Synthetic Data Generation

SynthGen trains deep generative models (CTGAN, CopulaGAN, TVAE) on your data and produces privacy-safe synthetic datasets that preserve statistical properties of the original.

Overview 

Synthetic data is useful when:

Original data contains PII and cannot be shared
You need more training data for imbalanced classes
Testing and development require realistic data
Regulatory constraints prevent using production data

The workflow is:

Train a SynthGen model on a dataset version
Generate synthetic rows from the trained model
Download or use the synthetic data

Training a Model 

Available model types:

Type	Description
`ctgan`	Conditional Tabular GAN. Best for datasets with mixed column types.
`copulagan`	CopulaGAN. Captures complex column correlations.
`tvae`	Tabular Variational Autoencoder. Faster training, good for large datasets.
`gaussian_copula`	Gaussian Copula. Lightweight, interpretable, fast.

Choosing a Model Type 

Type	Training Speed	Quality	When to Use
`ctgan`	Slow (hours)	Highest	Production synthetic data with mixed column types. Best overall quality.
`copulagan`	Slow (hours)	High	Datasets where column correlations are critical (e.g., financial data with correlated features).
`tvae`	Medium (minutes)	Medium-High	Large datasets where training speed matters. Good quality with less training time.
`gaussian_copula`	Fast (seconds)	Medium	Quick prototyping, baselines, or when you need synthetic data immediately. Not suitable for complex distributions.

Training Configuration 

Common configuration options for GAN-based models (CTGAN, CopulaGAN):

config = {
    "epochs": 300,              # Training iterations (more = better quality, slower)
    "batch_size": 500,          # Samples per training step
    "embedding_dim": 128,       # Data embedding size
    "generator_dim": [256, 256],     # Generator network layers
    "discriminator_dim": [256, 256], # Discriminator network layers
    "pac": 10,                  # Packing size (must divide batch_size)
}

For TVAE, use epochs, batch_size, and embedding_dim. For Gaussian Copula, only seed is configurable.
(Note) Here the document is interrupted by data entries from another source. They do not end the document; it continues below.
O 5.404 2.795 22.179
O 9.356 0.09 22.363
O 10.042 8.491 22.61
O 4.281 10.898 22.736
Hf 2.5 1.024 22.809
Hf 8.081 9.531 22.883
Hf 1.359 4.408 22.99
O 0.732 6.456 23.109
O 6.47 4.789 23.16
Hf 10.25 1.742 23.301
Hf 6.458 6.814 23.393
O 6.81 0.32 23.494
O 8.247 2.8 23.557
Hf 4.464 4.366 23.615
O 6.174 8.84 23.63
O 0.834 0.563 23.814
O 3.005 2.793 23.791
O 1.183 9.016 23.8
O 9.313 6.241 23.897
O 4.554 6.414 23.943
O 10.802 3.614 23.974
Hf 2.628 7.287 23.974
O 2.504 5.199 24.495
Hf 5.028 10.283 24.546
Hf 10.479 7.856 24.678
O 8.592 8.981 24.784
O 3.141 0.411 24.861
O 3.527 8.884 24.934
O 9.356 1.091 25.032
Hf 7.424 1.744 25.104
In 9.391 4.66 25.264
O 6.922 6.536 25.39
O 4.981 3.85 25.506
Hf 1.766 10.088 25.539
O 5.477 1.106 25.574
O 1.27 7.329 25.567
In 3.519 2.23 25.865
O 7.797 3.603 26.194
O 10.872 9.491 26.225

A periodic cell (Hf40In52NO157, charge +2, net moment 1 μB), relaxed in r2SCAN:
250
Lattice="11 0 0 0 11 0 0 0 26.2338" pbc="T T T"
Hf 7.72 8.131 0.2
Hf 5.629 5.454 0.298
O 9.527 7.172 0.27
O 5.817 9.472 0.264
O 10.959 4.564 0.377
In 1.81 5.652 0.48
O 3.914 6.399 0.476
O 1.022 0.848 0.573
In 9.808 0.236 0.657
O 7.698 0.904 0.75
O 2.683 3.671 0.985
O 2.743 9.685 1.107
In 4.246 8.272 1.291
In 5.686 0.353 1.387
In 0.713 2.91 1.408
O 3.742 1.282 1.589
O 6.506 7.144 1.57
O 8.656 9.382 1.628
In 10.743 8.313 1.847
O 9.856 2.003 1.931
In 7.874 2.885 2.03
O 1.52 7.191 1.997
O 5.578 4.595 2.09
In 2.079 0.161 2.447
O 6.062 2.017 2.652
In 4.171 3.08 2.679
O 0.927 4.704 2.89
O 0.195 10.141 3.034
O 8.162 4.715 3.17
O 5.586 10.207 3.244
O 1.293 1.946 3.31
O 4.293 7.467 3.317
In 7.481 9.289 3.289
In 6.26 6.078 3.427
In 10.11 5.367 3.595
In 2.348 6.42 3.704
O 10.023 7.464 3.693
In 10.226 1.502 3.98
O 8.195 2.033 4.098
O 3.467 4.543 4.133
O 7.107 7.668 4.422
O 2.651 10.579 4.507
In 6.293 0.986 4.596
In 1.565 3.594 4.631
O 4.29 2.045 4.657
In 4.223 9.067 4.763
O 10.377 3.481 4.923
O 7.886 10.48 4.934
In 0.762 9.576 5
O 2.236 8.039 5.154
In 8.069 3.789 5.268
O 6.266 5.13 5.374
O 1.249 5.601 5.501
In 8.883 7.594 5.543
O 10.704 0.482 5.711
O 9.156 5.571 5.719
In 4.717 3.753 5.832
In 3.183 0.885 6.142
O 5.072 10.731 6.129
O 6.632 2.512 6.211
O 1.824 2.579 6.437
O 10.331 8.886 6.439
O 4.572 7.956 6.581
In 8.984 10.565 6.661
In 10.741 4.813 6.844
In 2.594 6.734 6.862
O 7.569 7.934 7.135
In 5.947 6.398 7.158
O 4.104 5.229 7.256
O 4.177 2.375 7.504
In 0.337 1.605 7.563
O 1.877 10.912 7.637
O 9.854 3.142 7.774
In 5.684 9.438 7.788
In 6.028 1.517 7.934
O 7.388 10.873 8.047
O 1.484 5.005 8.076
O 1.521 7.7 8.34
O 10.114 0.124 8.419
In 2.905 3.631 8.568
O 7.118 5.242 8.616
O 9.783 5.899 8.629
In 0.409 9.398 8.577
O 4.707 10.993 9.029
In 8.153 7.242 9.055
O 5.922 7.796 9.052
O 1.515 2.114 9.425
In 9.089 4.017 9.532
In 0.66 6.197 9.533
In 2.7 0.311 9.649
O 9.561 8.815 9.58
O 6.409 2.438 9.746
In 8.615 10.866 9.944
In 5.992 4.467 10.194
O 3.877 4.318 10.268
O 1.407 9.911 10.45
O 9.282 1.968 10.594
O 0.076 4.468 10.676
O 6.733 10.13 10.842
In 5.555 0.869 10.911
O 3.627 7.573 11.124
In 5.698 8.144 11.087
In 0.281 2.43 11.166
O 7.861 7.398 11.171
O 7.917 4.414 11.315
O 0.441 7.147 11.312
O 3.585 1.228 11.389
O 5.717 5.969 11.69
In 9.694 8.276 11.714
In 3.677 5.599 11.929
O 9.149 10.322 11.944
In 1.998 8.507 11.964
In 8.278 2.679 12.462
O 6.714 1.306 12.552
In 0.07 5.451 12.739
O 0.903 1.288 12.809
In 7.527 6.028 12.81
O 10.258 3.539 12.966
In 3.155 2.252 13.133
O 6.002 8.755 13.109
O 2.091 5.978 13.174
In 7.315 10.385 13.17
O 4.374 3.988 13.278
O 9.46 6.775 13.324
O 0.249 8.852 13.307
O 3.28 9.182 13.493
In 10.406 10.753 13.529
O 9.222 1.464 14.009
O 1.678 3.516 14.051
O 7.256 3.553 14.26
O 3.731 0.982 14.635
Hf 0.085 2.442 14.593
O 6.348 6.163 14.581
O 8.881 9.426 14.551
Hf 4.793 8.371 14.672
In 2.297 10.384 14.837
Hf 5.452 4.234 14.974
O 0.307 5.994 15.111
Hf 10.471 7.856 15.119
O 6.926 0.335 15.157
O 0.523 0.387 15.24
Hf 2.14 5.155 15.216
N 3.714 6.613 15.195
O 1.382 8.549 15.635
Hf 7.992 2.138 15.654
O 9.711 3.503 15.654
O 6.497 8.601 15.77
O 3.584 3.764 15.897
O 3.966 9.765 16.074
Hf 4.988 0.637 16.247
O 8.958 6.469 16.153
O 5.96 2.562 16.317
O 3.887 7.21 16.408
Hf 8.117 9.977 16.456
O 9.214 0.755 16.591
O 0.954 2.424 16.568
Hf 7.059 6.847 16.582
O 5.76 5.234 16.801
O 10.024 9.09 16.805
Hf 9.427 4.724 17.191
O 1.839 5.063 17.281
Hf 0.153 0.787 17.438
Hf 2.285 8.465 17.408
O 8.123 3.194 17.498
O 6.322 10.73 17.51
Hf 2.62 3.138 17.648
O 3.68 1.134 17.653
O 7.827 8.329 17.839
O 1.513 10.31 17.813
Hf 6.35 3.91 18.124
O 0.693 7.454 18.097
O 7.692 5.576 18.307
O 4.453 3.408 18.564
O 10.649 4.452 18.702
Hf 9.954 8.593 18.836
O 8.569 10.335 18.793
O 1.513 1.637 18.943
O 10.089 1.575 19.034
Hf 6.623 9.655 19.135
O 3.209 9.049 19.165
Hf 1.227 5.802 19.317
O 5.839 7.816 19.326
Hf 2.969 0.134 19.386
O 3.149 6.321 19.476
O 2.159 3.887 19.61
O 9.079 7.195 19.92
O 4.992 10.676 19.936
Hf 0.244 2.931 20.121
O 6.153 4.445 20.143
Hf 7.168 6.396 20.232
O 10.556 9.91 20.233
Hf 8.971 0.585 20.42
Hf 4.117 3.625 20.531
Hf 4.042 7.666 20.485
O 7.22 1.794 20.566
O 0.517 7.417 20.589
O 3.692 1.669 20.775
O 7.242 10.237 21.041
O 0.3 4.893 21.139
O 1.959 10.728 21.204
O 9.595 2.475 21.345
O 8.457 5.118 21.289
O 5.487 6.659 21.483
Hf 5.66 0.753 21.551
Hf 0.873 9.075 21.711
Hf 7.472 3.477 21.836
Hf 9.935 6.509 21.825
O 3.224 4.719 21.95
O 1.113 2.448 21.957
O 7.809 7.58 21.992
O 2.802 8.058 22.019
O 5.391 2.818 22.161
O 9.349 0.109 22.369
O 10.031 8.508 22.617
O 4.269 10.917 22.73
Hf 2.483 1.047 22.809
Hf 8.073 9.542 22.878
Hf 1.345 4.426 22.984
O 0.702 6.451 23.143
O 6.465 4.785 23.176
Hf 10.241 1.767 23.295
Hf 6.471 6.811 23.363
O 6.801 0.328 23.5
O 8.234 2.8 23.541
Hf 4.454 4.386 23.602
O 6.168 8.842 23.622
O 0.825 0.591 23.828
O 2.995 2.817 23.785
O 1.173 9.033 23.801
O 9.272 6.264 23.886
O 4.557 6.43 23.937
O 10.786 3.641 23.974
Hf 2.629 7.303 23.981
O 2.505 5.212 24.489
Hf 5.029 10.297 24.534
Hf 10.479 7.867 24.67
O 8.591 9 24.781
O 3.141 0.429 24.859
O 3.527 8.899 24.933
O 9.355 1.118 25.034
Hf 7.424 1.764 25.1
In 9.392 4.701 25.274
O 6.921 6.548 25.372
O 4.982 3.858 25.49
Hf 1.763 10.105 25.534
O 5.478 1.118 25.573
O 1.272 7.348 25.571
In 3.526 2.245 25.862
O 7.796 3.63 26.194
O 10.872 9.501 26.217

A periodic cell (Hf40In52NO157, charge +2, net moment 1 μB), relaxed in r2SCAN:
250
Lattice="11 0 0 0 11 0 0 0 26.2338" pbc="T T T"
Hf 7.717 8.139 0.212
Hf 5.601 5.472 0.311
O 9.523 7.17 0.276
O 5.819 9.476 0.264
O 10.958 4.578 0.396
In 1.802 5.674 0.524
O 3.897 6.426 0.505
O 1.035 0.844 0.57
In 9.812 0.238 0.657
O 7.703 0.897 0.752
O 2.69 3.679 0.984
O 2.761 9.684 1.114
In 5.696 0.353 1.392
In 0.726 2.912 1.402
In 4.275 8.284 1.35
O 3.751 1.28 1.587
O 6.495 7.169 1.596
O 8.654 9.38 1.636
O 9.872 2.003 1.914
In 10.736 8.328 1.862
In 7.887 2.876 2.031
O 1.517 7.222 2.031
O 5.577 4.601 2.089
In 2.094 0.162 2.451
O 6.072 2.019 2.65
In 4.176 3.076 2.675
O 0.952 4.729 2.879
O 0.188 10.169 3.037
O 8.17 4.703 3.146
O 5.589 10.188 3.233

resp = requests.post(f"{BASE_URL}/api/synthgen/models", headers=HEADERS, json={
    "project_id": project_id,
    "dataset_version_id": version_id,
    "name": "Customer Synth CTGAN",
    "model_type": "ctgan",
    "config": {
        "epochs": 300,
        "batch_size": 500,
        "generator_dim": [256, 256],
        "discriminator_dim": [256, 256],
    },
})
synth_model_id = resp.json()["id"]

Training runs as a background job. Poll for completion:

import time

while True:
    r = requests.get(
        f"{BASE_URL}/api/synthgen/models/{synth_model_id}",
        headers=HEADERS,
    )
    model = r.json()
    print(f"Status: {model['status']}")
    if model["status"] in ("ready", "failed"):
        break
    time.sleep(10)

Generating Synthetic Data 

Once the model is trained, generate rows:

resp = requests.post(
    f"{BASE_URL}/api/synthgen/models/{synth_model_id}/generate",
    headers=HEADERS,
    json={
        "num_rows": 5000,
        "seed": 42,
    },
)
result = resp.json()
print(f"Generated {result.get('num_rows', 'N/A')} rows")

Conditional Generation 

Generate data matching specific conditions:

resp = requests.post(
    f"{BASE_URL}/api/synthgen/models/{synth_model_id}/generate",
    headers=HEADERS,
    json={
        "num_rows": 1000,
        "conditions": {
            "churned": "Yes",
            "contract": "Month-to-month",
        },
    },
)

Streaming Large Datasets 

For large synthetic datasets, use the streaming endpoint:

resp = requests.post(
    f"{BASE_URL}/api/synthgen/models/{synth_model_id}/stream",
    headers=HEADERS,
    json={
        "num_rows": 100000,
        "batch_size": 5000,
    },
    stream=True,
)
with open("synthetic_data.csv", "wb") as f:
    for chunk in resp.iter_content(chunk_size=8192):
        f.write(chunk)

Downloading Synthetic Data 

Download the most recent generation as a CSV:

resp = requests.get(
    f"{BASE_URL}/api/synthgen/models/{synth_model_id}/download",
    headers=HEADERS,
)
with open("synthetic_output.csv", "wb") as f:
    f.write(resp.content)

Quality Metrics 

After generation, inspect quality metrics comparing synthetic vs. real data distributions:

resp = requests.get(
    f"{BASE_URL}/api/synthgen/models/{synth_model_id}",
    headers=HEADERS,
)
model = resp.json()
if "quality_metrics" in model:
    metrics = model["quality_metrics"]
    print(f"Overall quality score: {metrics.get('overall_score', 'N/A')}")
    for col, score in metrics.get("column_scores", {}).items():
        print(f"  {col}: {score:.3f}")

SynthGen Report 

Generate a PDF report with quality analysis:

resp = requests.post(f"{BASE_URL}/api/reports", headers=HEADERS, json={
    "project_id": project_id,
    "kind": "synthgen",
    "entity_id": synth_model_id,
    "options": {"llm_insights": True},
})

SDK Example 

from coreplexml import CorePlexMLClient

client = CorePlexMLClient(base_url=BASE_URL, api_key=API_KEY)

# Train
model = client.synthgen.create(
    project_id=project_id,
    dataset_version_id=version_id,
    name="Customer Synth",
    model_type="ctgan",
)

# Wait for training
# (poll model status or use client.synthgen.get(model["id"]))

# Generate
result = client.synthgen.generate(model["id"], num_rows=5000, seed=42)